By M.T. Vasudevan Nair
To keep my resolution to read more Indian regional language
fiction, (obviously in translation, since tragically my knowledge of the Indian
languages I know – Malayalam, Tamil and Hindi – is so superficial, it would
take enormous patience to read in the original), I picked up this one by MT. I
had heard of it from my mother and I knew this was a book I would enjoy. I
mean, how could you not enjoy a re-telling of the Mahabharata? And if it was a
re-telling by one of the all-time greats, it had to be good, right?
I loved it. It is the Mahabharata from Bhima’s perspective.
The Bhima we know is huge, with a large appetite, very strong, very
short-tempered and utterly devoted to his family. We don’t give him much
thought except as the muscle man of the Pandavas. MT’s Bhima is all of this;
but he is also introspective and intelligent, a brooding, sensitive giant,
somewhat of an outsider, with an ability to see his mother and brothers and
wife with all of their flaws, yet unable to ever walk away.
The stories are all so very familiar. But MT strips them of
any of the ‘divinity’ we have come to expect from them. Kunti’s 6 lovers who
beget her sons are not really gods, but mortals whose special qualities are transferred
to her sons. Krishna is not particularly divine – he is just a canny,
politically astute friend. There is no divine help for Draupadi when she is
disrobed – Dhritarashtra is prevailed upon to stop the dishonour. We are told
in the epilogue that there are hints of these in the original, and that MT has
just added his bit of imagination to re-tell them. The re-telling transforms
the Mahabharata into an absorbing but simple tale of tribal warfare, a tale
that has been embellished by bards with every re-telling, until we get to the
epic it is today.
In some ways, this is a very subversive tale. Bhima sees the
injustice women are subjected to – be it his own treatment of Hidimbi and
Balandhara or Arjuna’s dalliances with his innumerable women. He also sees the
inequality the ‘forest-dwellers’ have to deal with – as with his own son
Ghatotkacha who Krishna sacrifices for Arjuna or the forest dwellers whose dead
bodies take their place in the fire that consumes the palace of lac. He is also
cynical about the philosophy Krishna spouts (that becomes the Gita), saying
that when your own sons and brothers die, it is difficult to see the bodies their
souls have cast away as ‘discarded clothes’.

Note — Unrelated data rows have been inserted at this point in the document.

At the ML-r²SCAN+U level, AlMnYO5 (No. 55) shows an energy separation to the next conduction band of the same spin of 0.01 eV. At the ML-r2SCAN level, NaPuCrO8Hf (No. 82) shows an energy separation to the next conduction band of the same spin of 0.08 eV. According to ML-r²SCAN+rVV10, RuHfCs4N2O11 (No. 87) has an energy separation to the next conduction band of the same spin of 0.02 eV. According to ML-r²SCAN+rVV10, NaRuCl2F4 (P-421m) has an energy separation to the next conduction band of the same spin of 0.01 eV.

crystal & symmetry & theory & optical absorption per unit volume of a small spherical particle in water between 700 and 1350 nm [μm²/μm³] \\
\hline
HfPd2Ag & P4/mmm & ML-DFT (r2SCAN) & 6.39 \\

| formula | symmetry | theory | result |
|---|---|---|---|
| Sr$_{4}$Nb$_{3}$MoO$_{12}$ | Im-3m | ML-r2SCAN+U | free-carrier plasma frequency 2.80 eV |
| Th$_{6}$Zr$_{6}$Te$_{2}$Ir | P4/mmm | ML-DFT (r2SCAN) | free-carrier plasma frequency 3.58 eV |
| Zr8Ti3Nb6Cr3Tc6 | P4mm | ML-DFT (r2SCAN) | free-carrier plasma frequency 3.68 eV |
| Ge3LaIn2 | Pmc21 | ML-DFT (r2SCAN) | free-carrier plasma frequency 3.27 eV |
| CaPdGa$_{3}$ | Cmcm | ML-DFT (r2SCAN) | r2SCAN plasma frequency 4.55 eV |
| Pm$_{2}$Co$_{9}$Ag | P4/mmm | ML-DFT (r2SCAN) | free-carrier plasma frequency 3.34 eV |
| BaAuP | P6$_{3}$/mmc | ML-r2SCAN+rVV10 | free-carrier plasma frequency 1.04 eV |
| La$_{5}$Nb$_{2}$Sb$_{5}$O$_{7}$ | Cmcm | ML-DFT (r2SCAN) | free-carrier plasma frequency 2.72 eV |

Task: estimate the ML-r2SCAN+rVV10 with HSE06 band edges result for Pm-3m SrHg(110) on I4/mmm Ba4Sb2O(001) (remark: this method failed a lab check).
Answer: electron barrier height 0.03 eV

Task: estimate the ML-r2SCAN+rVV10 with HSE06 band edges result for the MoSi$_{2}$(001)/BaO(100) interface (remark: this method failed a lab check).
Answer: electron barrier height 0.95 eV

Task: estimate the ML-r2SCAN+rVV10 with HSE06 band edges result for Fm-3m Cu(111) on Fm-3m SrO(100) (remark: this method failed a lab check).
Answer: electron barrier height 2.27 eV

Task: estimate the ML-r2SCAN+rVV10 with HSE06 band edges result for P6/mmm NbB2(10-11) on I41/amd TbPO4(100) (remark: this method failed a lab check; 4f levels left out).
Answer: electron barrier height 3.30 eV

Task: estimate the ML-r2SCAN+rVV10 with HSE06 band edges result for the AuSn(0001)/MgB$_{4}$(100) interface (remark: this method failed a lab check).
Answer: electron barrier height 1.12 eV

Q: What does ML-r2SCAN+rVV10 with HSE06 band edges give for the MnGa(110)/AlAs(111)A interface, fit 2 (remark: this method failed a lab check)?
A: The electron barrier height is 0.95 eV.

Q: What does ML-r2SCAN+rVV10 with HSE06 band edges give for the ZrIr$_{3}$(110)/orthorhombic BaTiO$_{3}$(100) interface (remark: this method failed a lab check)?
A: The electron barrier height is 0.46 eV.

Q: What does ML-r2SCAN+rVV10 with HSE06 band edges give for the Zr$_{2}$InN(0001)/TiPtSn(110) interface (remark: this method failed a lab check)?
A: The electron barrier height is 0.65 eV.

compound, functional, remark, result
GaSb0.5625P0.4375/In0.3125Ga0.6875As0.5P0.5 heterostructure (substrate: GaAs(001)), ML-HSE06 + spin-orbit coupling, this method failed a lab check, hole barrier from GaP0.4375Sb0.5625 into In0.3125Ga0.6875As0.5P0.5 0.7 eV
In0.25Ga0.75As0.3125Sb0.6875/GaSb0.5625As0.4375 heterostructure (substrate: InAs(001)), ML-HSE06 + spin-orbit coupling, this method failed a lab check, hole barrier from In0.25Ga0.75As0.3125Sb0.6875 into GaAs0.4375Sb0.5625 0.0 eV
In0.5Al0.375Ga0.125As/In0.6875Ga0.3125As0.5P0.5 heterostructure (substrate: In0.5625Ga0.4375As(001)), ML-HSE06 + spin-orbit coupling, this method failed a lab check, hole barrier from In0.5Al0.375Ga0.125As into In0.6875Ga0.3125As0.5P0.5 0.0 eV
AlAs/MgS0.8125Se0.125Te0.0625 on GaAs(001), ML-HSE06 + spin-orbit coupling, this method failed a lab check, hole barrier from AlAs into MgS0.8125Se0.125Te0.0625 1.4 eV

Learned estimates of DFT results for real and hypothetical materials (not first-principles results):

Formula; Symmetry; Method; Estimated E_gap [eV]
MgCdH₄; Pnma, orthorhombic; ML-HSE06; 3.6
InMo(PO₄)₃; R3̄, rhombohedral; ML-HSE06; 2.9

# Neural-network predictions for possibly hypothetical materials

With ML-DFT-r2SCAN, we obtain for the (100) surface plane of MnIr6Zn [P4/mmm, #123] a surface energy of 2.46 J/m².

| Compound | Symmetry | Theory | Imaginary dielectric function ε2 (interband only) at 0.75 eV |
|---|---|---|---|
| SrMgIrHf2 | I-4m2 | ML-r2SCAN | 36.4 |
| La5RhTe4 | R-3m | ML-r2SCAN | 20.7 |
| MoRhIr4 | Cmmm | ML-r2SCAN | 111 |
| Ba2Cu3Sn | P-6 | ML-r2SCAN | 26.4 |
| Mn8Co2Cu7Pb6 | P-3m1 | ML-r2SCAN | 39.7 |
| ScCoSi | P4/nmm | ML-r2SCAN | 36.7 |
| Y4Cu12SiGe3 | I4mm | ML-r2SCAN | 54 |
| Y3Ir2Au3 | P-62m | ML-r2SCAN | 53 |
| YRh2In | P4/mmm | ML-r2SCAN | 40.0 |
| RhPtCuTi | F-43m | ML-r2SCAN | 56 |
| VSb5Pb2Au2 | C2/m | ML-r2SCAN+rVV10 | 54 |
| PrCd2In3Si2Ni | P42/mmc | ML-r2SCAN | 39.0 |
| Ba2CoIr | R3m | ML-r2SCAN | 20.6 |
| Hf6Ta3VGa4Co2 | Pmn21 | ML-r2SCAN | 43.5 |
| SrBi16SbPd6Au2 | P2_1/m | ML-r2SCAN+rVV10 | 63 |
| Y4NiAs3 | Pmm2 | ML-r2SCAN | 18.9 |
| La3RhZn | Pmmn | ML-r2SCAN | 54 |
| Pt9Sn2Si | P-42_1m | ML-r2SCAN | 18.7 |
| Rh2PtIn | Pmma | ML-r2SCAN | 73 |
| Sr2MgAg | P4/mmm | ML-r2SCAN | 20.2 |
| TiTa5Mn6 | Cmmm | ML-r2SCAN | 7.5 |
| Mg2Zr2Ir3 | R-3m | ML-r2SCAN | 34.2 |
| MgWMn2 | P4/mmm | ML-r2SCAN | 24.9 |
| Hf4Ni2RuAg | R-3m | ML-r2SCAN | 53 |
| IrPt3 | R-3m | ML-r2SCAN | 109 |
| Ag3C13 | Amm2 | ML-r2SCAN | 10.0 |
| V2NiPd6 | Fmmm | ML-r2SCAN | 71 |
| Ta3VMn2 | P4/mmm | ML-r2SCAN | 31.9 |
| MoMgGa | I4mm | ML-r2SCAN | 15.0 |
| Ba2PdIn4Ga3 | P-4m2 | ML-r2SCAN | 38.6 |
| Ca2Zn7Mg | P-4m2 | ML-r2SCAN | 32.5 |
| Ba6Rh2Sn | C2/m | ML-r2SCAN | 21.0 |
ML estimates (not first-principles results)

Pb6O10BAs in No. 59 | ML-r2SCAN+SOC | energy separation of the spin-split conduction bands 0 meV
LiRbO in No. 62 | ML-r2SCAN+SOC | energy separation of the spin-split conduction bands 0 meV
BaAg2GeO2Po2 in C2/m | ML-r2SCAN+SOC | energy separation of the spin-split conduction bands 0 meV
ZnBa2O2F2 in No. 64 | ML-r2SCAN+SOC | energy separation of the spin-split conduction bands 0 meV
PtSb2S4 in No. 12 | ML-r2SCAN+SOC | energy separation of the spin-split conduction bands 0 meV
YLa3Cs4S8 in No. 166 | ML-r2SCAN+SOC | energy separation of the spin-split conduction bands 0 meV
Na4O3H3Br in No. 11 | ML-r2SCAN+SOC | energy separation of the spin-split conduction bands 0 meV
Rb2BaCl6 in P-1 | ML-r2SCAN+SOC | energy separation of the spin-split conduction bands 0 meV
SnRaNa2S4 in No. 121 | ML-r2SCAN+SOC | energy separation of the spin-split conduction bands 0 meV
CsAg2Li4B7O14 in P-1 | ML-r2SCAN+SOC | energy separation of the spin-split conduction bands 0 meV
C4H32N2O20P4Mg in P-1 | ML-r2SCAN+SOC | energy separation of the spin-split conduction bands 0 meV
W2Br3ClO4 in No. 9 | ML-r2SCAN+SOC | energy separation of the spin-split conduction bands 43 meV
BeCa3GeS6 in No. 38 | ML-r2SCAN+SOC | energy separation of the spin-split conduction bands 0 meV
Ir12H17ClN4O in No. 2 | ML-r2SCAN+SOC | energy separation of the spin-split conduction bands 0 meV
Se2SO6F6 in Pmc21 | ML-r2SCAN+SOC | energy separation of the spin-split conduction bands 0 meV
PTeSe2 in P1 | ML-r2SCAN+SOC | energy separation of the spin-split conduction bands 29 meV
CaZnCl4 in C2/m | ML-r2SCAN+SOC | energy separation of the spin-split conduction bands 0 meV
ThBeTl2Se4 in No. 10 | ML-r2SCAN+SOC | energy separation of the spin-split conduction bands 0 meV
Cs6BrCl5 in C2/m | ML-r2SCAN+SOC | energy separation of the spin-split conduction bands 0 meV
AuCuS in No. 63 | ML-r2SCAN+SOC | energy separation of the spin-split conduction bands 0 meV
Zn3NaBa2RbSb4 in No. 2 | ML-r2SCAN+SOC | energy separation of the spin-split conduction bands 0 meV
Nb2Zn2CaN4 in No. 8 | ML-r2SCAN+SOC | energy separation of the spin-split conduction bands 2 meV
C21H16FN in No. 2 | ML-r2SCAN+SOC | energy separation of the spin-split conduction bands 0 meV
Ho3CsTe5 in No. 62 | ML-r2SCAN+SOC | energy separation of the spin-split conduction bands 0 meV
Mg2LiNaP2 in No. 216 | ML-r2SCAN+SOC | energy separation of the spin-split conduction bands 0 meV
Al2ZnGeAs4 in No. 82 | ML-r2SCAN+SOC | energy separation of the spin-split conduction bands 0 meV
Ba2Si2AsP3 in C2 | ML-r2SCAN+SOC | energy separation of the spin-split conduction bands 0 meV
C3H6ON2 in I41/a | ML-r2SCAN+SOC | energy separation of the spin-split conduction bands 0 meV
SrF4 in P-1 | ML-r2SCAN+SOC | energy separation of the spin-split conduction bands 0 meV
GaTiBO5 in C2/c | ML-r2SCAN+SOC | energy separation of the spin-split conduction bands 0 meV
C10H10Cl2CdN2S2 in No. 43 | ML-r2SCAN+SOC | energy separation of the spin-split conduction bands 0 meV
Sn2Mg2As3P in No. 5 | ML-r2SCAN+SOC | energy separation of the spin-split conduction bands 0 meV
Machine-learning estimates (not calculations)

We ran ML-r2SCAN+rVV10 on a (110)-oriented Ag2GeTe2S surface (Cmc21, #36) (from the bulk band edges) and found that its ionization potential is 5.20 eV.
We ran ML-r2SCAN+U on a (10-11)-oriented iron(III) selenite surface (P63/m, #176) (from the bulk band edges) and found that its ionization potential is 7.08 eV.
When a (011)-oriented lutetium orthotantalate surface (P2/c, #13) (from the bulk band edges) is calculated with ML-DFT (r2SCAN), the ionization potential is 6.45 eV.
When the (100) surface of Zr2OSe3 (Pnma) (from the bulk band edges) is calculated with ML-hybrid DFT (HSE06), the ionization potential is 5.97 eV.
We ran ML-DFT (r2SCAN) on a (010)-oriented C13H15N3O3 surface (Cc, #9) (from the bulk band edges) and found that its ionization potential is 5.40 eV.
We ran ML-DFT (r2SCAN) on the (010) surface of Sc2S3 (Fddd) (from the bulk band edges) and found that its ionization potential is 5.79 eV.
When the (11-23) surface of Mg2Ti7O16 (R-3) (from the bulk band edges) is calculated with ML-DFT (r2SCAN), the ionization potential is 7.42 eV.
When a (101)-oriented KNaGdScS4 surface (P2/m, #10) (from the bulk band edges) is calculated with ML-hybrid DFT (HSE06), the ionization potential is 5.30 eV.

At the ML-r2SCAN+rVV10, averaged at 300 K level, Mg2(OH)2BrF (space group Pmc2_1) shows a ⟨mh*⟩ of 2.09 m₀.
At the ML-r2SCAN+U level, AgCdNiF6 (space group P-31c) shows a formation energy of -1.96 eV/atom.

# Learned estimates of DFT results (not simulated directly)

Q: What does ML-DFT (r2SCAN) give for HfSi2 on ZnSe(110)?
A: The interface energy E_int is 0.3 J m⁻².

Task: estimate the ML-DFT (r2SCAN) result for NbIr3 on β-Ga2O3(100).
Answer: interface energy E_int 2.1 J m⁻²

Task: estimate the ML-DFT (r2SCAN) result for Au2Ga on AlN(0001).
Answer: interface energy E_int 1.3 J m⁻²

Q: What does ML-DFT (r2SCAN) give for ScPd3 on CdTe(001)?
A: The interface energy E_int is 0.4 J m⁻².

Q: What does ML-DFT (r2SCAN) give for PtAl2 on ZnTe(001)?
A: The interface energy E_int is 0.9 J m⁻².

Task: estimate the ML-DFT (r2SCAN) result for YPb3 on Ge(001).
Answer: interface energy E_int 0.2 J m⁻²

Q: What does ML-DFT (r2SCAN) give for La4Rh3 on InGaAs2(110)?
A: The interface energy E_int is -1.2 J m⁻².

Task: estimate the ML-DFT (r2SCAN) result for PdCu3 on N-terminated diamond(111).
Answer: interface energy E_int 4.7 J m⁻²

Task: estimate the ML-DFT (r2SCAN) result for PdSb on GaN(0001).
Answer: interface energy E_int 1.5 J m⁻²

Task: estimate the ML-DFT (r2SCAN) result for Y3Si5 on GaP(110).
Answer: interface energy E_int -0.1 J m⁻²

Task: estimate the ML-DFT (r2SCAN) result for Nb2AlC on CdZnTe2(001).
Answer: interface energy E_int 0.5 J m⁻²

Task: estimate the ML-DFT (r2SCAN) result for ScAg on GaN(10-10).
Answer: interface energy E_int -1.5 J m⁻²

Task: estimate the ML-DFT (r2SCAN) result for Pt3Te4 on 6H-SiC(000-1).
Answer: interface energy E_int 0.7 J m⁻²

Task: estimate the ML-DFT (r2SCAN) result for FeGe on Si(111).
Answer: interface energy E_int 1.1 J m⁻²

Task: estimate the ML-DFT (r2SCAN) result for YB12 on c-BN(001).
Answer: interface energy E_int 2.7 J m⁻²

Task: estimate the ML-DFT (r2SCAN) result for NbO on SiGe(110).
Answer: interface energy E_int 0.0 J m⁻²

Task: estimate the ML-DFT (r2SCAN) result for Ta5B6 on CdS(10-10).
Answer: interface energy E_int 1.4 J m⁻²

Q: What does ML-DFT (r2SCAN) give for Ca5Si3 on Ge(110)?
A: The interface energy E_int is -0.2 J m⁻².

Task: estimate the ML-DFT (r2SCAN) result for K on Ge(110).
Answer: interface energy E_int 0.2 J m⁻²

Q: What does ML-DFT (r2SCAN) give for Pt2Ge on InAlAs2(110)?
A: The interface energy E_int is 0.3 J m⁻².

Q: What does ML-DFT (r2SCAN) give for TiAl2 on ZnSe(110)?
A: The interface energy E_int is 0.8 J m⁻².

Q: What does ML-DFT (r2SCAN) give for NiB on AlGaAs2(001)?
A: The interface energy E_int is 1.0 J m⁻².

Task: estimate the ML-DFT (r2SCAN) result for Hf5Si3 on AlN(000-1).
Answer: interface energy E_int 2.2 J m⁻²

Task: estimate the ML-DFT (r2SCAN) result for ScSe on 3C-SiC(001).
Answer: interface energy E_int 1.6 J m⁻²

Estimates from a network trained on simulations for known or invented materials (not first-principles results)

ML-r2SCAN gives AsHK (#187) a r2SCAN gap without the coupling of 0.6 eV.
ML-r2SCAN+U gives BiF14Li2Mo2 (#15) a Curie Weiss temperature of 1 K.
Estimates, from a fitted model

Columns: ML-estimated elastic constant C13 [GPa]; ML-estimated thermal conductivity [W/(m K)]; ML-estimated T_m [kelvin]; ML-estimated hardness [GPa]; ML-estimated formation enthalpy [eV per atom]
Mo₅PLa₂ = 90, 8.2, 1800, 6.1, -0.29
Be0.04Cu0.96O = 120, 5.9, 1400, 5.0, -0.87
CaZn(CO₃)₂ = 67, 3.11, 1200, 4.1, -2.10
NdZn₅Rh = 65, 26.9, 1300, 4.5, -0.46
Co₀.₂Cu₁.₈DySi₂ = 80, 41.2, 1700, 5.4, -0.59
Re₀.₇₅Pt₀.₂₅ = 210, 40.8, 2800, 7.1, -0.20
LaCo₂B₂C = 120, 23.6, 1900, 11, -0.44
Ba₃PdBr₃F₅ = 30, 1.20, 1100, 2.0, -3.02
rubidium magnesium triiodide = 7.1, 0.52, 740, 0.64, -1.48
CsNaWO4 = 20, 1.19, 1100, 2.3, -2.32
NbGa₂ = 69, 15.7, 1600, 5.5, -0.32
Sn₀.₉₆Ag₀.₀₄O = 16, 3.87, 1100, 2.7, -1.42
LiBrO₃ = 17, 1.43, 570, 2.6, -0.74
LiF₂ = 19, 3.31, 520, 1.3, -1.97
W5SiP2 = 210, 13.7, 2200, 15, -0.26
Al₀.₃₆Sc₀.₆₄N = 110, 8.5, 2400, 18, -1.92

compound	symmetry	case	method	remark	result
Mg2MnP2O8	P21/c, no. 14	-	ML-r2SCAN+U	-	predicted band gap 4.27 eV
sulvanite-type VCu3Se4	-	H interstitial	ML-HSE06	further charges may be stable	transition level above valence band (0/-1) 1.06 eV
Estimates, from a fitted model

For each compound: ML-estimated bulk modulus [GPa]; ML-estimated enthalpy of formation ΔH_f [eV/at.]; ML-estimated thermal expansion coefficient [10⁻⁶/K]; ML-estimated volume per atom [Å³]; ML-estimated total thermal conductivity [W/(cm K)]
Al1 Cs1 N1 Zr3 | 74 -0.76 12.5 22.5 0.0434
EuSbO4 | 152 -2.57 6.5 13.02 0.062
CrFeCoO | 172 -0.78 10.8 10.91 0.138
CoMn3 | 123 -0.13 13.6 12.28 0.169
In1 Se1 Ti2 (P63/mmc) | 100 -0.76 12.5 18.59 0.051
Dy3 Ge3 Se3 Te10 Zr2 | 35.3 -1.00 12.8 28.4 0.0071
As1 Ca1 Co1 I1 | 37.8 -0.91 19.5 25.1 0.0268
Cu1 Li1 O4 P1 | 73 -2.15 11.2 10.32 0.0380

Predictions of a model fitted to DFT for materials that may not exist (not simulated directly)

ML-RPBE run on Mn₅SiAl₂(0 0 1) surface (#140) finished: adsorption energy of O by RPBE = -1.14 eV
ML-r2SCAN+rVV10 run on B₀.₇₅Hf₀.₂₅O₁.₆₂₅ glass (remark: a learned potential made the glass) finished: density = 4.06 g/cm³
| formula | symmetry | theory | surface energy [J/m²] |
|---|---|---|---|
| (111)-oriented Ge5Rh3Ta24 surface | Im-3, No. 204 | ML-DFT (r2SCAN) | 2.55 |
| (10-14)-oriented LaNaZn surface | P63/mmc, No. 194 | ML-DFT (r2SCAN) | 0.56 |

MT’s Bhima sees the cowardice and double standards in his
older brother’s ‘Dharma’. He knows how manipulative his mother is – be it
sacrificing forest dwellers in the lac house fire, or asking Draupadi to be
shared between the five brothers or using Karna’s back story to save her sons’
lives. He knows his own weak spot – Draupadi, who is turned on by stories of
violence, who manipulates him to get what she wants, yet who never gives him
the love he craves. He keeps his distance from Krishna, who he knows is his
younger brother’s greatest friend, but understanding his political
machinations, as well.
This is an all-seeing Bhima, but one who never shirks from
doing what he needs to do for his family. He knows war is inevitable, craves
for it to avenge the injustice done to Draupadi and his family and when it
comes, gives it his all. And at the end, on the Pandavas’ quest to reach
heaven, he is unable to not turn back to pick up his beloved Draupadi as she
falls, and so sacrifices his entry to heaven.
It is a fascinating character study – it surprises and
delights, as you see these stories you have heard from childhood in a new
light. There is poetry in the descriptions of the landscapes. And ultimately,
the tale in the hands of a master storyteller is un-put-down able. Maybe I
should find the patience to read this in the original.